Further, NASCO has worked with the International Salmon Farmers Association (ISFA), to develop ‘Guidance on Best Management Practices to Address Impacts of Sea Lice and Escaped Farmed Salmon on Wild Salmon Stocks’, SLG(09)5. The international goals of this Guidance, agreed jointly by NASCO and ISFA, are:

  • 100% of farms to have effective sea lice management such that there is no increase in sea lice loads or lice-induced mortality of wild salmonids attributable to the farms; and
  • 100% farmed fish to be retained in all production facilities.

Despite these efforts, an increasing body of evidence continues to point to the adverse impacts of salmon farming practices and operations on wild Atlantic salmon, both from sea lice and escaped farmed salmon. This message was reinforced in the recent NASCO Theme-based Special Session on ‘Minimising Impacts of Salmon Farming on Wild Atlantic Salmon’, held at NASCO’s Thirty-Eighth Annual Meeting in June 2021.

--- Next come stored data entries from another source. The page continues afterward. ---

tetragonal Co5 Ta4 (space group I4/mmm), (100) surface, 8.0 Å thick layer by DFT-HSE06 -> theoretical Eg 0.00 eV
Zr2V2C3N (space group C2/m) by HISS+SOC -> theoretical Eg 0.00 eV
monoclinic Mo3 S6 Ta1 Te2 (space group Cm) by HISS -> theoretical Eg 0.00 eV
Rb2TeCl2Br4 (space group I4/m), (101) surface, 12.2 Å film by DFT-HSE06 -> theoretical Eg 3.10 eV
ScAuSn (space group P63mc), (10-10) surface, 3.9 Å film by DFT-r2SCAN -> theoretical Eg 0.00 eV
tetragonal In1 Pd2 Sn1 Sr1 (space group P4/nmm) by DFT-HSE06 -> theoretical Eg 0.00 eV
tetragonal Pd4 Ru1 Ti3 (space group P4/mmm), (110) surface, 9.0 Å thick layer by BEEF-vdW -> theoretical Eg 0.00 eV
orthorhombic Ga1 Sb3 Sn1 Zn1 (space group Imm2) by DFT-HSE06 (remark: doubtful) -> theoretical Eg 0.31 eV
Calculated properties

Calculations on PtCo$_{3}$Ni (R3m) (-1.5% axial strain in the [010] direction) with r2SCAN meta-GGA yield a net magnetic moment μ of 1.3 μ_B/atom.

Calculations on MoSn$_{2}$S$_{4}$Se$_{2}$ (C2/m) with HSE06 hybrid DFT yield a net magnetic moment μ of 0.2 μ_B/atom.

With HSE06 hybrid DFT, we obtain for RbH3Cu2S2O10 (C2/m) (remark: not the ground state) a net magnetic moment μ of 0.1 μ_B/atom.

Calculations on C14H26NiO6 (P-1) with PBEsol+SOC yield a net magnetic moment μ of 0.0 μ_B/atom.

Calculations on MnIrCoGe (F$\bar{4}$3m) with DFT (PBEsol) yield a net magnetic moment μ of 1.3 μ_B/atom.

With vdW-DF-cx, we obtain for BaLaMn2S5 (P4/mmm) (+1.5% biaxial strain in the (001) plane, other dimensions held) a net magnetic moment μ of 1.0 μ_B/atom.

With DFT (PBEsol), we obtain for Mg2VPN4 (Fmm2) a net magnetic moment μ of 0.0 μ_B/atom.

Calculations on FeCoPd$_{4}$Pt$_{10}$ (C2/m) with DFT (PBEsol) yield a net magnetic moment μ of 0.5 μ_B/atom.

Simulation summary

When Rb4MgP2 (R-3m) is calculated with HSE06, the computed lowest direct band-gap energy E_dir is 1.195 eV.

When In3Ga2Sb3Te3 (Pmm2) is calculated with r²SCAN, the average distance from In to its 4 nearest neighbors is 2.818 Å.

Measurements on SnO2 (P42/mnm) find a band gap of 3.6 eV (300 K, optical). When pyrite-type stannic oxide (Pa-3) is calculated with revM11, the computed lowest direct band-gap energy E_dir is 8.293 eV.

We ran PET-OMat-S (machine-learned potential) on La3FeBi (R3m) and found that its atomic volume is 29.8 Å^3/atom.

We ran DD-r²SCANH on SrAl2TiO6 (R-3) (in the BaAl2TiO6 lattice) and found that its computed lowest direct band-gap energy E_dir is 6.734 eV.

When spinel cadmium aluminate (under +3% shear between [110] and [001]) is calculated with G0W0+BSE, the refractive index at 589 nm including excitonic effects is 1.879.

When Zn6S5Te (Cm) (ε_[010] = -1%, uniaxial) is calculated with Stillinger-Weber (force field), the strain energy Es is 0.774 meV atom⁻¹ and the uniaxial normal stress (compression negative) is -1.139 GPa.

When K3Ta2BiO9 (P-3m1) is calculated with PBEsol, the elastic tensor component C33 is 281.2 GPa, the elastic tensor component C44 is 133.4 GPa, the isotropic Poisson ratio (VRH) is 0.233, the polycrystalline P-wave velocity is 6.714 km/s, the speed of sound (shear waves, polycrystal) is 3.962 km/s and the Debye temperature derived from elastic moduli is 553.0 K.

When Mg5ZnS2Te4 (P3m1) (+1.2% biaxial strain in the (0001) plane) is calculated with HSE06, the a-axis length is 4.387 Å, the lattice constant c is 21.25 Å, the D_calc is 3.571 g/cm^3, the mean NN distance is 2.600 Å, the shortest S nearest-neighbour distance is 2.348 Å and the d_max from S to its first coordination shell is 2.605 Å.

When TaIrPtZn (I-4m2) is calculated with r²SCAN-L, the average DOS within approximately ±0.4 eV of the Fermi level is 0.363 states/eV per atom.

We ran PBEsol on B2 CoFe (Pm-3m) (+2.4% biaxial strain in the (110) plane) (remark: without LO-TO splitting) and found that its maximum zone-center phonon frequency (no LO-TO splitting) is 257 cm⁻¹.

We ran r²SCAN+D3(BJ)-ATM on VS2IBr (P-1) and found that its effective mass of electrons is 1.54 m₀.

We ran r²SCAN on Zn2GaAl (C2/m) (at 16 GPa) and found that its a-axis length is 8.856 Å, its cell length b is 2.684 Å, its lattice constant c is 4.603 Å, its D_calc is 7.006 g/cm^3, its mean NN distance is 2.648 Å and its shortest Al nearest-neighbour distance is 2.658 Å.

When CaLa2GeN (P4/mmm) is calculated with TM, the formation energy is -0.96 eV per atom.

We ran PBEsol on TiPdGe (F-43m) ((110)-plane biaxial strain: +0.75%) and found that its strain energy Es is 1.437 meV atom⁻¹ and its average in-plane stress (tensile positive) is 1.802 GPa.

We ran MN12-SX on Li6S2Se (I4/mmm) ((001)-plane biaxial strain: +1.5%) and found that its computed band gap is 3.96 eV.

First-principles data

| Formula | Symmetry | Case | Functional | Remark | Result |
|---|---|---|---|---|---|
| perovskite SrTiO3 with 3 Ba for Sr in 4 formula units | - | lowest arrangement found, (001) film clamped to the lattice of SrRuO3, space group P4mm, pseudocubic axes a ≤ b | r2SCAN+rVV10 | this method missed its lab check; for one orientation of the dopants; the cell is polar, so this may be a frozen ferroelectric's response; r2SCAN+rVV10 missed a lab check of how strain shifts anatase's soft mode; omits the quantum motion that keeps real SrTiO3 non-polar | soft-mode frequency along a 99 cm-1; soft-mode frequency along b 99 cm-1; soft-mode frequency along c 173 cm-1; soft-mode share of the ionic permittivity along a 0.27; soft-mode share of the ionic permittivity along b 0.27; soft-mode share of the ionic permittivity along c 0.32 |
| aqueous cleavage of the Ge-Ge bond of Ge(GeH3)(OH)2-GeH3 (a cluster model of germanium) by acid hydrolysis with H3O⁺ | - | 1 M etchant, +3 explicit H2O, direct reaction, no adduct formed | ωB97M-V/SMD//B3LYP-D4 | this method missed its lab check; probably too high, as the hydronium must stay beside the bond; ωB97M-V's barriers for Ge and SiGe are far above those from measured etch rates | gas-phase electronic part of the Gibbs energy barrier at 25 °C 125.0 kJ/mol; continuum solvation part of the Gibbs energy barrier at 25 °C -19.9 kJ/mol; zero-point part of the Gibbs energy barrier at 25 °C 8.7 kJ/mol; thermal enthalpy part of the Gibbs energy barrier at 25 °C -6.4 kJ/mol; entropic (-TΔS) part of the Gibbs energy barrier at 25 °C 67.5 kJ/mol |
| β-phase Si$_{3}$N$_{4}$ (0001) surface with areal densities of 6.0 NH$_{2}$/nm² and 6.0 NH/nm² | - | band of the antisymmetric Si-N stretch of NH bonded to two Si (one mode per cell) at the reacting site after the step N-H* + SiMe3Cl → N-SiMe3* + HCl, 1.5 nm² supercell | r2SCAN+rVV10 | the product may have lower forms | mean length of the stretching bonds 1.718 Å; Cartesian force constant between the bond's two atoms (along the bond) 19.8 eV/Å²; share of the named motion in the band 70 % |
| LaRhSn | P$\bar{6}$2m, No. 189 | r²SCAN geometry | HSE06 + Boltzmann transport with a constant mean free path | the same calculation in r2SCAN missed its lab check | ordinary weak-field Hall coefficient at 295 K (negative if electron-like) (field along a) -0.232 ×10⁻¹⁰ m³/C; ordinary weak-field Hall coefficient at 295 K (negative if electron-like) (field along c) 6.60 ×10⁻¹⁰ m³/C; ordinary weak-field Hall coefficient at 295 K (negative if electron-like) (averaged over directions) 2.05 ×10⁻¹⁰ m³/C |
| O vacancy with one H inside, in amorphous InZnO (cation ratio In:Zn = 1:5) | - | mean value over the sites | HISS | a learned potential made the glass; not checked against measurements | lowest single-hop barrier (charge +1, H moves among the metals) 1.29 eV |
| Ta(CH$_{3}$O)N adsorbate on an ε-TaN(10$\bar{1}$1) slab with N termination | - | - | rev-vdW-DF2 | - | Ta-N bond length within the adsorbate 1.91 Å |
| AlF$_{3}$(ads) → AlF$_{2}$(ads) + F(ads) on IrAl(110) with mixed Al/Ir termination | - | - | rev-vdW-DF2 | - | Al-F distance in the transition state (breaking bond) 2.98 Å; magnitude of the transition state's imaginary frequency (rigid slab) 93 cm-1; net Bader charge on the adsorbate in the transition state -0.44 e; zero-point correction to the forward barrier -0.03 eV |
| TiCl$_{4}$ on freestanding 1L-WS$_{2}$ | - | molecularly adsorbed at 0.72 per nm² | r2SCAN+rVV10 | not checked against measurements | adsorption energy (negative if bound) -0.41 eV |
| dissociative attachment process e + GeH$_{2}$(GeH$_{3}$) → H⁻ + GeH(GeH$_{3}$) in the gas phase | - | - | PBE0-D3(BJ)//ωB97X-D3(BJ) | not checked against measurements | thermochemical threshold energy at 0 K 1.91 eV |
| SiI$_{3}$N(C(CH$_{3}$)(NCH$_{3}$))(CH$_{3}$)* → Me-amd* + SiI$_{3}$* on the Si-terminated NiSi$_{2}$(111) surface | - | Me-amd: N,N'-dimethylacetamidinate | r2SCAN+rVV10//rev-vdW-DF2 | the same calculation in rev-vdW-DF2 missed its lab check; only an estimate, as no saddle converged | energy of the transition state relative to the gas-phase reactant -0.56 eV |
| Ce-substituted Pca2₁ HfO$_{2}$, 6.25% of cation sites | - | ε = +3% (biaxial), (111) film, Hf$_{30}$Ce$_{2}$O$_{64}$ SQS supercell, uniform P reversal along the tetragonal-mediated path | HSE06 on r2SCAN+rVV10 geometries | not checked against measurements; the tetragonal structure is distorted | switching barrier 30.6 meV per formula unit |
| dissociation of SnOI$_{2}$⁻ into SnI$_{2}$ and O⁻ in the gas phase | - | - | ωB97M-V//ωB97X-D3(BJ) | not checked against measurements | dissociation energy at 0 K 4.03 eV |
DFT results

Q: What does DFT (PBEsol) give for monoclinic C1 Si2 Tb2 W2 [#12]?
A: The volumetric mass density is 10.35 g cm⁻³ and the D(E_F) is 0.27 per eV per atom.

Task: estimate the r2SCAN meta-GGA result for trigonal P2 Pd2 Zr1 [#164].
Answer: volumetric mass density 7.34 g cm⁻³, energy above the lowest-energy combination of other phases 25 meV/atom, atomization energy per atom 5.03 eV per atom and D(E_F) 0.66 per eV per atom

Following that Theme-based Special Session, the Council of NASCO has agreed that:

Highlighting the conservation needs of wild Atlantic salmon, NASCO urges the development of innovative salmon farming technologies, both at sea and on land, and, where those technologies provide additional environmental protections, encourages their use, or the use of equally effective alternative approaches, to enable further progress toward the attainment of the international goals on effective sea lice management and containment agreed by ISFA and NASCO in 2009. One possible strategy for implementation, should a Party deem it appropriate, would be to prioritise this approach initially in sensitive areas, such as in areas where wild salmon stocks are already severely weakened or threatened, the estuaries of NASCO Class I1 salmon rivers or salmon rivers and other areas designated by Parties and jurisdictions for conservation and / or protection, and along salmon migration routes. NASCO recognises the importance of Atlantic salmon, both wild and farmed, especially in coastal and rural areas and notes the need for careful continuance and development of farming practices to attain the mutually agreed upon international goals.